● **QUESTIONS ON THE MATERIAL**:
(a) List every name that the text on the Golden Gods gives as those in whose wake Zakk Wylde followed as Golden God.
(b) Using the text on the Golden Gods, answer these questions briefly.
(i) Which group won Best Live Band for the second time?
(ii) Which couple was behind RATM's recent return to the charts?
(iii) At which festival are Tony Iommi, Geezer Butler and Vinny Appice to play?
(c) Does each statement agree with the text on the Golden Gods? Reply yes or no to each, and quote the words that decide the matter.
(i) Zakk Wylde was named the fifth annual Golden God.
(ii) The chaps from Evile said that they were keen readers of the site.
(iii) The Album Of The Year award went to ‘The Devil You Know’.

● **PAGE EXTRACT**:

##############################

Those Golden Gods attendees that had to endure my stooopid questions included Phil Demmel (whose group Machine Head won Best Live Band for the second time), the Download fest’s Andy Copping and guest presenter Joe Elliott, Aerosmith’s Riff Lord Joe Perry, a couple of the Metal As Fuck chaps from Evile (who admitted to being ardent readers of this site!), Five Finger Death Punch, Tony Iommi, Skindred’s Benji Webbe, Nick Holmes from Paradise Lost, Scott Gorham and Ricky Warwick from Thin Lizzy, Thomas Gabriel Fischer, Hellyeah!’s Vinnie Paul, Pat Lundy from Rise To Remain (who scooped Best New Band), Napalm Death frontman Barney Greenway, Taking Dawn’s Chris Babbitt, Joel O’Keefe from Airbourne, Sahil ‘The Demonstealer’ Makhija and Husain Bandukwala from Demonic Resurrection and Jon and Tracey Morter (the couple behind RATM’s recent return to the charts). The night’s star turn was Zakk Wylde, who reacted with great sardonic amusement to being anointed the sixth annual Golden God, following in the wake of Lemmy, Matt Heafy, Robb Flynn, Kerry King and Iron Maiden. Speaking emotionally of closure and honouring his late friend and band-mate, Iommi told me a little about the news that he, Geezer Butler and Vinny Appice are to play at the High Voltage festival, with Glenn Hughes and Masterplan’s Jørn Lande on vocals. “It’s what Ronnie would have wanted,” said Tony, who picked up Album Of The Year for Heaven And Hell’s ‘The Devil You Know’.

##############################

● **SUPPLIED RECORDS**:
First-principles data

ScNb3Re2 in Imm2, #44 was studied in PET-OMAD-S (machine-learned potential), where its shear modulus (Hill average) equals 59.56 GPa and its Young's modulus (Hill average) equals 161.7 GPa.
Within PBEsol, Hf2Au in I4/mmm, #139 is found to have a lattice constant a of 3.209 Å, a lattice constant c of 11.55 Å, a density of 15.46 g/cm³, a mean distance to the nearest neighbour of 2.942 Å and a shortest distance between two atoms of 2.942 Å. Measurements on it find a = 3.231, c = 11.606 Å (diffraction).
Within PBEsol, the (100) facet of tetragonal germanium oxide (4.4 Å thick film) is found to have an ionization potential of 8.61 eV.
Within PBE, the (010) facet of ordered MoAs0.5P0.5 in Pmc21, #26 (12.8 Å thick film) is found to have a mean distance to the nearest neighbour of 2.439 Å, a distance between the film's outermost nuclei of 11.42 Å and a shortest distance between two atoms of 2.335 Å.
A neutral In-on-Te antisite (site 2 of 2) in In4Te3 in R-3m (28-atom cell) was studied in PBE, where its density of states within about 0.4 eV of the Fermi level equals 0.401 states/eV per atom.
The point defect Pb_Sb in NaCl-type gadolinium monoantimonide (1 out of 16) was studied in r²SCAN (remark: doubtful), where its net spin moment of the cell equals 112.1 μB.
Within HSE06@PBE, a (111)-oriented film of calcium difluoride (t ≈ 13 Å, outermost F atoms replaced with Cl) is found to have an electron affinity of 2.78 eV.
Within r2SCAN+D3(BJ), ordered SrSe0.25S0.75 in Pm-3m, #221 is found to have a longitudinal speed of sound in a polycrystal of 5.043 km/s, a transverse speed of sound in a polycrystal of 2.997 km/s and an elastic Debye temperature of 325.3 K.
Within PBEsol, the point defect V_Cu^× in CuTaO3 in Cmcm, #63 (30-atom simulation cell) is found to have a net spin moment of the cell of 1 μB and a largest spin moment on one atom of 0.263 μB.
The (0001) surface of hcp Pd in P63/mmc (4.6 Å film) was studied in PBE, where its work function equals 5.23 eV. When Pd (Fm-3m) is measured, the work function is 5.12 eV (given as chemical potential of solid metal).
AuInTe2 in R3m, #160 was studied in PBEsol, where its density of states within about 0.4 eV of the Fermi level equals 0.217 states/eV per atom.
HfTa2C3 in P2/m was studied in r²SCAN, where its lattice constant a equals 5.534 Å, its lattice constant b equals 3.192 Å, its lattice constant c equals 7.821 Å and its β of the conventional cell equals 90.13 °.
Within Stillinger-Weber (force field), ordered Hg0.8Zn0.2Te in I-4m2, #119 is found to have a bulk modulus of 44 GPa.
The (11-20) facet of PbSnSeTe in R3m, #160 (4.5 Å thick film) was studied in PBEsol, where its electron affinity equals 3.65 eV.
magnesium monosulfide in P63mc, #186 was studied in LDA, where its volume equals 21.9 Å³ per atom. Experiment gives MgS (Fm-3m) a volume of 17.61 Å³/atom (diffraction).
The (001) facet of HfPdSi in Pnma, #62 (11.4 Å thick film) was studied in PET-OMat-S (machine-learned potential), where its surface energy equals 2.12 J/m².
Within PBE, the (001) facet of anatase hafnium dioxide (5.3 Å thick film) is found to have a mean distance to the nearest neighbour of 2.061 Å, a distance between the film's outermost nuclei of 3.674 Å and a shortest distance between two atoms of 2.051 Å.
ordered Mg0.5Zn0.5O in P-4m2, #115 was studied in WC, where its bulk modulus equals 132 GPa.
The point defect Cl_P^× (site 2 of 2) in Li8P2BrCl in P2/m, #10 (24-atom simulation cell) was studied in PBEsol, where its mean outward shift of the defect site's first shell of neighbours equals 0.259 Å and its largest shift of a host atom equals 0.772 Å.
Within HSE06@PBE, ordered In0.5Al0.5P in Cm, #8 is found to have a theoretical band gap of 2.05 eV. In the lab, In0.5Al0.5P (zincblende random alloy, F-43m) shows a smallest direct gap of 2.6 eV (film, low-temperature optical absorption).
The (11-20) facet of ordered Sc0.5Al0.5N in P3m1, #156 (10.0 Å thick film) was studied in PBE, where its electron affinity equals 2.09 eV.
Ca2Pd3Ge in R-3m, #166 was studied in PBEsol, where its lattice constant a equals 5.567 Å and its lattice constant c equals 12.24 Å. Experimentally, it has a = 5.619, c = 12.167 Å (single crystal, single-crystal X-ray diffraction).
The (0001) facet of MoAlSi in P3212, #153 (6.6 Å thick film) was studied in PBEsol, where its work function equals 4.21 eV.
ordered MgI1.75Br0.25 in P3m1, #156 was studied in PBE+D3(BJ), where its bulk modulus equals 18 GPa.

##############################

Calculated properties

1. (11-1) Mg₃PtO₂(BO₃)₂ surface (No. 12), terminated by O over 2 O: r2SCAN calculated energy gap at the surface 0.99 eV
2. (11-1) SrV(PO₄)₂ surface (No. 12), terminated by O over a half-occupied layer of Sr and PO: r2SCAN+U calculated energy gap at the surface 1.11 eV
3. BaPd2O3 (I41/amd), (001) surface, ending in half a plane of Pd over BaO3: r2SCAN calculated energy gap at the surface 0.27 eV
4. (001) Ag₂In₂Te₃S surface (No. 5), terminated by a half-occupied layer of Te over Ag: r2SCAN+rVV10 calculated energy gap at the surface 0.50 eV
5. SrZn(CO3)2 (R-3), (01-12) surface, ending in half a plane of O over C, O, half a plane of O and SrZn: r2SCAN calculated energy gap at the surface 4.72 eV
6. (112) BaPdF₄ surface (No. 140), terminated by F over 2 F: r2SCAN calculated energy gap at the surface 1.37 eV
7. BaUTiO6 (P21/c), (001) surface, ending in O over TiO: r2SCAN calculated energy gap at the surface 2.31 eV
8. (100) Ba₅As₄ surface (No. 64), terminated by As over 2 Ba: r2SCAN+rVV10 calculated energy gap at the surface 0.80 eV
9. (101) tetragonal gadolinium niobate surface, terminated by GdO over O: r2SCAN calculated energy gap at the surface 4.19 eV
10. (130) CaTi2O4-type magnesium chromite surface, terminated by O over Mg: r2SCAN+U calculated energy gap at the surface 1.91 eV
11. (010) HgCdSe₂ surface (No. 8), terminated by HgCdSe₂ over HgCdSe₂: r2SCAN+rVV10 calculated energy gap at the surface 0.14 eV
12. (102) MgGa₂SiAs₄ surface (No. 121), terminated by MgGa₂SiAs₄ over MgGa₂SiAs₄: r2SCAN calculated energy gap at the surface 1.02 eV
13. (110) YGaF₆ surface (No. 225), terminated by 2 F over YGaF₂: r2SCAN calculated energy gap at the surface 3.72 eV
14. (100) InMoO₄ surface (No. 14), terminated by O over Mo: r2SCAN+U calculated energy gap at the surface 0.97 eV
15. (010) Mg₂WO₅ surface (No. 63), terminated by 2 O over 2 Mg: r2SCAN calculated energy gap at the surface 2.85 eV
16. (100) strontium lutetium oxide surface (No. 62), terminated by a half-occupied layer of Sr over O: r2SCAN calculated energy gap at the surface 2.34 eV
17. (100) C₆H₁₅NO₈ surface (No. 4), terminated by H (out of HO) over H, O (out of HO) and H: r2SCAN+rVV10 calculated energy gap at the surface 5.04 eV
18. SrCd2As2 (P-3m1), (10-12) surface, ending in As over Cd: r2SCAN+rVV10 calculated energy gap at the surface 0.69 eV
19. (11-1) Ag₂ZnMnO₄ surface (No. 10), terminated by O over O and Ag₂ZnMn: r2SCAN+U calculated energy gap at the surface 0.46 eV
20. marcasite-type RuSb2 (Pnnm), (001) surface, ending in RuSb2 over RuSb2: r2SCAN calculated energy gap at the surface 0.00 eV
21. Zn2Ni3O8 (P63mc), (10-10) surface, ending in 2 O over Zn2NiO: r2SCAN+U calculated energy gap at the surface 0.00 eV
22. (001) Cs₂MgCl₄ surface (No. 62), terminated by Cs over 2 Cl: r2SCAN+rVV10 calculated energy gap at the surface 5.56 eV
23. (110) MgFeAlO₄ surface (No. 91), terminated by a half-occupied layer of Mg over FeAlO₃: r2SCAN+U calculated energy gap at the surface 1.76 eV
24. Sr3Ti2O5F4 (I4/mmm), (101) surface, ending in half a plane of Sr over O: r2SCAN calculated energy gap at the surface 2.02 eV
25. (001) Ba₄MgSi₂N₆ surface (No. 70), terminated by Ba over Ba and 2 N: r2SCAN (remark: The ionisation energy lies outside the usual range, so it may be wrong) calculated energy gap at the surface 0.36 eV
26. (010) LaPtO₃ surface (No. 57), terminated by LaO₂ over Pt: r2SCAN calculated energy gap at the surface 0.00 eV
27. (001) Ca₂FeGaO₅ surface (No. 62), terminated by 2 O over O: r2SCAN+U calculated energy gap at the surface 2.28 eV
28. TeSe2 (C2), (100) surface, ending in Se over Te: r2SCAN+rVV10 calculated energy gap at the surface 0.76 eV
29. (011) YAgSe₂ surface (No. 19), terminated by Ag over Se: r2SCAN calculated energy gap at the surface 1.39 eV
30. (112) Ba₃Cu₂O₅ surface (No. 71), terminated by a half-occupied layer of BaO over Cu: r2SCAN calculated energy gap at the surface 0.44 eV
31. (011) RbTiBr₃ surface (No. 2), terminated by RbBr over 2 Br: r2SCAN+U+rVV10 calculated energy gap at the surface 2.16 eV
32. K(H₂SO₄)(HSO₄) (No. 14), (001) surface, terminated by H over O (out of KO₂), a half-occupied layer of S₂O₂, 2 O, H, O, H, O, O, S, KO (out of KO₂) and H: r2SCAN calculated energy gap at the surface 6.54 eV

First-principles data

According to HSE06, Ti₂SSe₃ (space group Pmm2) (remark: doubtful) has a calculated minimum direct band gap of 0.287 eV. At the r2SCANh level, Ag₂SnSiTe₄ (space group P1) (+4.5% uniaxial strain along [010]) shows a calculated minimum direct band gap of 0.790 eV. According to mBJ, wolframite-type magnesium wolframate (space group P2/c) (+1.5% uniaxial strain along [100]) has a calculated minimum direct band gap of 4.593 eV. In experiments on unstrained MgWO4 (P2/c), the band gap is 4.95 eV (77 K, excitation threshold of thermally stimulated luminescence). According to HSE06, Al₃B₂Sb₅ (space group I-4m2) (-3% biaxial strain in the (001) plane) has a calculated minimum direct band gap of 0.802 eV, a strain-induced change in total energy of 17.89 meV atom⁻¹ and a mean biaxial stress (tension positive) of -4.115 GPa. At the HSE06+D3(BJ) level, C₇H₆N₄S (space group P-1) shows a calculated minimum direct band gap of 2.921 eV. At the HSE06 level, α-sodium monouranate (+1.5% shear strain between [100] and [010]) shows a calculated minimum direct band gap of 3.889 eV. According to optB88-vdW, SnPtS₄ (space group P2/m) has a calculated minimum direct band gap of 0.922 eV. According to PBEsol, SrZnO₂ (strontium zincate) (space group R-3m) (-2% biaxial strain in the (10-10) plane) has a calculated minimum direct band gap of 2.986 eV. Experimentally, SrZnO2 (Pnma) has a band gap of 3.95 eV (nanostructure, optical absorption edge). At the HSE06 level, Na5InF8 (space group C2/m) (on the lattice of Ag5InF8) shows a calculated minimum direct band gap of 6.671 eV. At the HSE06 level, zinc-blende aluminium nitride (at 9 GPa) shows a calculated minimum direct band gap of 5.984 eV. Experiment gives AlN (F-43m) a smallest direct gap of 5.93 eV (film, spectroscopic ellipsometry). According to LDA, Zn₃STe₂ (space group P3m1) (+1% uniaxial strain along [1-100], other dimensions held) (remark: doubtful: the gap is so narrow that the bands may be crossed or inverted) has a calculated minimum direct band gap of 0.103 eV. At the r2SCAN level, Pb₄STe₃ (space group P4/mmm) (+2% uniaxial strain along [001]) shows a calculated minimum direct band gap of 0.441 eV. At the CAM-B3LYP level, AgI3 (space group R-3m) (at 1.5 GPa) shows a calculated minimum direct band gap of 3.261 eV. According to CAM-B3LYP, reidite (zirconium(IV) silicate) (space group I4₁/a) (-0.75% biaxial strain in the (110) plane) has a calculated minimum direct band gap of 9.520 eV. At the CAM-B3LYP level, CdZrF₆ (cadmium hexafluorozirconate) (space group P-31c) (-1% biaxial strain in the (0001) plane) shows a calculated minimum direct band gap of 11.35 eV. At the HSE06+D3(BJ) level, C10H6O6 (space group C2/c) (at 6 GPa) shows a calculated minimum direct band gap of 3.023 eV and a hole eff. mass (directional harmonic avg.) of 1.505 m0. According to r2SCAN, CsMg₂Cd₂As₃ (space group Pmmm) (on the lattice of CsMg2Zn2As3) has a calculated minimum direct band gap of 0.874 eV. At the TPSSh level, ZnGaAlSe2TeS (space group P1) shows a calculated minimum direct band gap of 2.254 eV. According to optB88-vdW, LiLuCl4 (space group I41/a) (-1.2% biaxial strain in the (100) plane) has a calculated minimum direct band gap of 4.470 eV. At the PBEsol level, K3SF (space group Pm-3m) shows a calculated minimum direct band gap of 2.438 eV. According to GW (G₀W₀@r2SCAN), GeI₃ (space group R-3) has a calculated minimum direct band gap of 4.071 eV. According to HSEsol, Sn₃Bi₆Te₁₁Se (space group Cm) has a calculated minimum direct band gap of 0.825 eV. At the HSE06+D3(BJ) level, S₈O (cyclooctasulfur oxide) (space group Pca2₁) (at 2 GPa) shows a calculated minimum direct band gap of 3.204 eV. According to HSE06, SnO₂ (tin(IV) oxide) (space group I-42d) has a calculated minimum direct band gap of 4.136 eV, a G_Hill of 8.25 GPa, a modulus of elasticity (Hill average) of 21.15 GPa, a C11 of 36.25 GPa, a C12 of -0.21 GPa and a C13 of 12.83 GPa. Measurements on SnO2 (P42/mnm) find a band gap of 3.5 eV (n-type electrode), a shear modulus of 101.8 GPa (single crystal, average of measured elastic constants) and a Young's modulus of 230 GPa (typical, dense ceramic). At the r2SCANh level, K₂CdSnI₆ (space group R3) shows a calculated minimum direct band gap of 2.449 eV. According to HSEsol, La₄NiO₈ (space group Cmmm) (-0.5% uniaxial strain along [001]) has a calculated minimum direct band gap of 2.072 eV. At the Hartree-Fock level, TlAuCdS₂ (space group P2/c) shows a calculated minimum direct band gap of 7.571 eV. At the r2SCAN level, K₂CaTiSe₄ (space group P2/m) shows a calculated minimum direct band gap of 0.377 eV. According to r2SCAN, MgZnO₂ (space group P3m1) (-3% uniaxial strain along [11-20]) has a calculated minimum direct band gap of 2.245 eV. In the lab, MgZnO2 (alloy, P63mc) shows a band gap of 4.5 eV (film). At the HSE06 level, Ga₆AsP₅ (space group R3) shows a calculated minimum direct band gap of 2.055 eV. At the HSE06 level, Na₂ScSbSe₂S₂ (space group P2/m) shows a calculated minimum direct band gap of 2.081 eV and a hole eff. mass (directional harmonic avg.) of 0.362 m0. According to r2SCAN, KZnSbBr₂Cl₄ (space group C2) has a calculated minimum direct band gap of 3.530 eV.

##############################

● **RESULTS BY TASK**:
(a)
- Lemmy
- Matt Heafy
- Robb Flynn
- Kerry King
- Iron Maiden

(b)
(i) Machine Head
(ii) Jon and Tracey Morter
(iii) The High Voltage festival

(c)
(i) No: "being anointed the sixth annual Golden God"
(ii) Yes: "who admitted to being ardent readers of this site!"
(iii) Yes: "who picked up Album Of The Year for Heaven And Hell’s ‘The Devil You Know’"